1. ## Another limit question

lim as h -> 0 (6 + h) to the power of 3 subtract 216 divided by h

Any help?

2. You can expand $\displaystyle (6+h)^3$ or take advantage of property $\displaystyle a^3-b^3=(a-b)(a^2+ab+b^2)$ on numerator.

3. Originally Posted by Hockey_Guy14
lim as h -> 0 (6 + h) to the power of 3 subtract 216 divided by h

Any help?
This is apparently
$\displaystyle \lim_{h \to 0} \frac{(6 + h)^3 - 216}{h}$

Expand the cubic:
$\displaystyle = \lim_{h \to 0} \frac{(216 + 108h + 18h^2 + h^3) - 216}{h}$

Now simplify:
$\displaystyle = \lim_{h \to 0} \frac{108h + 18h^2 + h^3}{h}$

Factor:
$\displaystyle = \lim_{h \to 0} \frac{h(108 + 18h + h^2)}{h}$

Cancel:
$\displaystyle = \lim_{h \to 0} (108 + 18h + h^2)$

And finally take the limit:
$\displaystyle = 108$

Many limits in the "secant form" above can be done by this procedure.

-Dan
***
→ HOW TO COMPLETE THIS TASK:
Answer these from the forum thread on a limit problem.
1. Which property does the second post say can be used on the numerator, as an alternative to expanding?
2. What does the limit become right after the "Cancel:" step?
3. What final value does the worked solution reach?
***
# Machine-learning estimates for materials that may not exist (not calculations)

Task: estimate the ML-r2SCAN+rVV10 result for a (010) slab of PdScGeN3 [C222_1].
Answer: ionization energy 5.07 eV

Task: estimate the ML-r²SCAN result for the La-Cu-Au compound La2Cu3Au2 [C2/m].
Answer: shear modulus 22.6 GPa

Q: What does an ML model of a dielectric-dependent hybrid + spin-orbit coupling give for BaTiO3/LaSc0.25In0.75O3 on BaTiO3(001) (remark: this method failed a lab check)?
A: The electron barrier from the first layer into the second is 2.21 eV.

Q: What does ML-r²SCAN give for the radium yttrium oxide Ra3Y4O9 [R-3]?
A: The formation energy is -3.41 eV/atom.

Q: What does ML-r²SCAN give for BiW2S4Cl2F [P1]?
A: The shear modulus is 12.8 GPa.

Task: estimate the ML-r²SCAN result for the Pd-Rh-In compound Pd5RhIn2 [Pbam].
Answer: plasma frequency 4.04 eV

Q: What does ML-r2SCAN+rVV10 with HSE06 band edges give for an Y2MoO6(010) [C2/c]/KNbO3(100) [Amm2] stack?
A: The valence offset (film less substrate) is 0.19 eV.

Task: estimate the ML-HSE06+D3 result for KBaAsO4 [Pnma].
Answer: electronic permittivity 2.80

Task: estimate the ML-r²SCAN result for the (010) surface of Ni4Pt2Ge [P1].
Answer: adsorption energy of C by r2SCAN 2.26 eV

Q: What does an ML model of a dielectric-dependent hybrid + spin-orbit coupling give for β-Al0.75Ga1.25O3/β-AlGaO3 on β-In0.25Ga1.75O3(001) (remark: this method failed a lab check)?
A: The electron barrier from the first layer into the second is 0.25 eV.

Task: estimate the ML-r2SCAN with HSE06 band edges result for Ca-site Cr in calcium platinum tin oxide Ca2PtSnO6 [P2_1/c] (remark: further charges may be stable).
Answer: transition level above valence band (0/-1) 2.75 eV

Q: What does ML-r2SCAN+rVV10 give for an Al(001) coating on ZrSiO4(101) (remark: this method failed a lab check)?
A: The work of separation is 1.20 J/m².

Q: What does ML-r2SCAN+rVV10 give for Cs8Sb2Te [Immm]?
A: The hole mass is 1.66 m_e.

Q: What does ML-r²SCAN give for a neutral Si vacancy in Au3Si [Pmmn] (Si-rich)?
A: The formation energy is -0.02 eV.

Q: What does ML-HSE06 + spin-orbit coupling give for Ge0.3125Si0.6875/Ge0.53125Si0.46875, coherently strained to (001)-oriented Ge (remark: this method failed a lab check)?
A: The hole barrier from the first layer into the second is -0.10 eV.

Q: What does ML-HSE06 give for AcSm(BO3)2 [R-3] (remark: 4f levels left out)?
A: The predicted band gap is 6.45 eV.

Task: estimate the ML-r²SCAN result for the Al–Ni exchange defect in Y-Ni-Al compound Y2Ni3Al9 [Cmcm] (charge: 0).
Answer: energy to exchange two nearby atoms 1.33 eV

Q: What does ML-r2SCAN with HSE06's shift give for P0.6Al0.28B0.12O1.185N0.61 glass (remark: a learned potential made the glass; this method failed a lab check)?
A: The predicted Tauc gap is 5.60 eV.

Q: What does ML-r²SCAN give for the Ca-Pt-Sn compound Ca7Pt4Sn13 [P4/m]?
A: The plasma frequency is 2.76 eV.

Q: What does ML-r²SCAN give for a (11-2) slab of lead hafnium oxide PbHf2O5 [P2_1/c]?
A: The ionization energy is 5.93 eV.

Q: What does ML-r²SCAN give for a neutral vacant Ba site in Ba-Rh-Zn compound BaRh4Zn2 [I4/mmm] (Ba-rich)?
A: The formation energy is 2.50 eV.

Q: What does ML-r²SCAN give for the Sb/GaAs(100) interface?
A: The interface energy is 0.61 J/m².

Task: estimate the ML-r²SCAN result for a neutral vacant Ge site in copper metagermanate [R-3] (Ge-rich).
Answer: formation energy 9.30 eV

Q: What does ML-r2SCAN+rVV10 with HSE06 band edges give for O-site N in calcium molybdenum tungsten oxide CaMoWO6 [P2_12_12] (remark: further charges may be stable)?
A: The transition level above valence band (0/-1) is 0.99 eV.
***
→ EXERCISE SOLUTION:
1. $\displaystyle a^3-b^3=(a-b)(a^2+ab+b^2)$
2. $\displaystyle \lim_{h \to 0} (108 + 18h + h^2)$
3. 108